CogiText Corpuses. CogiText is designed to work with any text corpus or lexicon, provided it is equipped with the structure that follows (examples of this paragraph are translated in English). A corpus is a set of elements. A corpus element is a set of (key, value) pairs. For example, an element can be elem1= (txt, "home"), (rhyme2, "oM"), (gender, "neutral"), (nbsyl, 3), (syn, ["residence", "house"]). A key is simply a string, as txt (for “text”), rhyme2, gender, nbsyl (for “number of syllables”), syn (for “synonyms”). For example, for elem1, “home” is the value of key txt,3 is the value of nbsyl. The possible types of values are primitive types (string, integer, ﬂoat, boolean) or arrays of these primitive types. Strings may include several words, lines, spaces or punctuation marks. Thus, if in our example the CogiText corpuses are lexicons, in other applications they can be corpuses in the usual linguistic meaning. A corpus schema is a structure for a corpus. It is composed of a set of (key, type) pairs. For the previous example, the corpus schema contains (txt, string), (rhyme2, string), (gender, string), (nbsyl, integer), (syn, array of string). A corpus element e complies with a corpus schema S if every (key, value) pair (k, v) is such that: if k appears in S, then it appears in at most one pair of e, and v is a value of its associated type in S (a corpus element does not necessarily contain all the keys of the schema). Several schemas can be associated with a given corpus. A corpus mapping associates a computed value with a corpus element. The mappings that return the values associated with a key are predeﬁned. For example, e.txt is the mapping which associates to an element e the value associated with its key txt, e.g. elem1.txt="home". The null value is returned when the corpus element does not own this key. Other mappings can be deﬁned by the user, in a dedicated language. For example, one can develop a mapping cutReturn6 that returns, for elements whose text has at least 6 characters, the string obtained by splitting the text into two parts and reversing these parts; e.g. if e.txt=“congratulate” e.cutReturn6 = "tulatecongra".

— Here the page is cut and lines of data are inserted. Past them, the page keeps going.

With vdW-DF-cx, we obtain for MgYLa<sub>2</sub>O in P4/mmm, no. 123 a mean atomic volume of 24.6 Å3/atom.
With QSGW, we obtain for CdPbF<sub>6</sub> in R-3, no. 148 (on the lattice of MgPbF6) a theoretical lowest direct band-gap energy E<sub>dir</sub> of 7.384 eV.
With DFT (LDA), we obtain for MnGe in P6/mmm a magnetic moment per atom of 0.77 Bohr magnetons per atom. Experiment gives MnGe (B20, P213) a saturation moment per atom of 0.95 μB (in a saturating field, 5 K, approximate; field-induced technical saturation above about 13 T, helimagnet, magnetization curves).
Calculations on Cu<sub>2</sub>Ga<sub>2</sub>Te<sub>3</sub>Se in C2, no. 5 with SCAN+rVV10 (remark: doubtful: it includes the strain energy of another functional's geometry) yield an alloy formation enthalpy from the I-42d parent compounds CuGaSe<sub>2</sub> and CuGaTe<sub>2</sub> of 11.43 meV atom⁻¹.
Calculations on GeSi<sub>5</sub>C<sub>2</sub> in R3m, no. 160 with HSE12s yield a theoretical energy band gap of 0.00 eV.
Calculations on Cd<sub>2</sub>Zn<sub>3</sub>SSe<sub>4</sub> in Cm, no. 8 with MACE-MPA-0 (machine-learned potential) yield a bulk modulus B of 50 GPa.
With hybrid DFT (HSE06), we obtain for ZrNb<sub>3</sub>C<sub>2</sub>N<sub>2</sub> in P4/mmm, no. 123 a ΔH<sub>f</sub> of -0.99 eV atom⁻¹.
Calculations on CdSbP in C2, no. 5 (+1% uniaxial strain along [100]) with MACE-MPA-0 (machine-learned potential) yield a mean atomic volume of 28.0 Å3/atom.
With rVV10, we obtain for Mg<sub>3</sub>Sc<sub>4</sub>Ta in P4/mmm, no. 123 a D(E) averaged from about 0.2 eV below to about 0.2 eV above E<sub>F</sub> of 1.165 states/eV per atom.
With hybrid DFT (HSE06), we obtain for ZrMn2 in I4/mmm (on the lattice of VMn2) a D(E) averaged from about 0.2 eV below to about 0.2 eV above E<sub>F</sub> of 0.359 states/eV per atom and an average band velocity magnitude at E<sub>F</sub> of 5.236 10⁵ m/s.
With SevenNet-l3i5 (machine-learned potential), we obtain for Ba<sub>2</sub>AgSbO<sub>6</sub> in I4/m, no. 87 (remark: without LO-TO splitting) a highest-frequency Γ mode without LO–TO splitting of 597 cm⁻¹.
Calculations on L10 VIr in P4/mmm with MACE-MPA-0 (machine-learned potential) yield a mean atomic volume of 13.8 Å3/atom. In the lab, it shows a volume of 14.00 Å³/atom (diffraction).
r²SCAN+U+rVV10 gives CoRe2O8·4H2O (space group P-1, No. 2) a μ_0M_s of 0.14 T.

r²SCAN gives Ba2CsO5Pu (space group Immm, No. 71) a μ_0M_s of 0.19 T.

r²SCAN gives Ru5Si3 (space group Cm) a μ_0M_s of 0.020 T and a spin polarisation P(EF) of -6 %.

r²SCAN gives V2Ni3Rh3 (space group Pmmm) a μ_0M_s of 0.066 T and a spin polarisation P(EF) of -77 %.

Simulation summary

HSE06 predicts that cristobalite-like GeSe$_{2}$ (I$\bar{4}$2d) has a calculated smallest valence-to-conduction band gap at the same k-point of 2.230 eV. Experimentally, GeSe2 (P21/c) has a band gap of 2.5 eV (crystalline). PW91 predicts that Ti$_{3}$Nb$_{3}$Al$_{2}$C$_{4}$ (titanium niobium aluminum carbide) (P$\bar{3}$m1) has a V/N of 13 A^3/atom. MACE-MPA-0 (machine-learned potential) predicts that ZnGeO$_{3}$ (C2/m) has a heat of formation of -1.7 eV per atom. PBE gives CoZn$_{2}$Al$_{4}$ intermetallic (Cmcm) a net spin moment of 0.0 Bohr magnetons per atom. PBE predicts that MoSb (molybdenum antimonide) (P$\bar{6}$m2) (remark: without LO-TO splitting) has a maximum zone-center phonon frequency (no LO-TO splitting) of 243 cm^-1. PET-OMat-S (machine-learned potential) gives FeB-type LaSi a V/N of 26 A^3/atom. When it is measured, the volume is 25.16 Å³/atom (diffraction). r²SCAN gives Cr$_{4}$TiVC$_{4}$ (chromium titanium vanadium carbide) (C2/m) (same cell size and shape as Cr$_{4}$HfVC$_{4}$) a calculated bandgap energy of 0.0 eV. MACE-MPA-0 (machine-learned potential) gives Ir$_{2}$NiRhAl$_{8}$ intermetallic (C222) a V/N of 16 A^3/atom.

At this point CogiText contains three corpuses built from the french lexicons DELA (for nouns and adjectives) and Morphalou (for verbs). They are equipped with corpus schemas. DELA contains 102 073 lemmas, giving 683 824 inﬂected forms (including plural forms for example), and Morphalou introduces 8790 verb lemmas. An example of a DELA entry for a lemma is [précepteur, 1.N36(Hum)], where “précepteur” is the canonical form, “1” is the lexical level, N36 is a morphological code which allows to calculate the diﬀerent inﬂected forms, and “Hum” indicates that it applies to a human. An entry for an inﬂected form is: [préceptrice,précepteur. N36(Hum):fs], where “préceptrice” is the inﬂected form, “précepteur” is the canonical form, “fs” is the gender and the number (feminine, singular). Such information will appear in two corpus elements: p1 = (txt, "précepteur"), (gender, "masculine"), (nbsyl, 3), … and p2 = (txt, "préceptrice"), (gender, "feminine"), (nbsyl, 3)@@, …. The same principle applies to other categories. Details about the CogiText corpuses built from DELA and Morphalou are shown in Appendix 1.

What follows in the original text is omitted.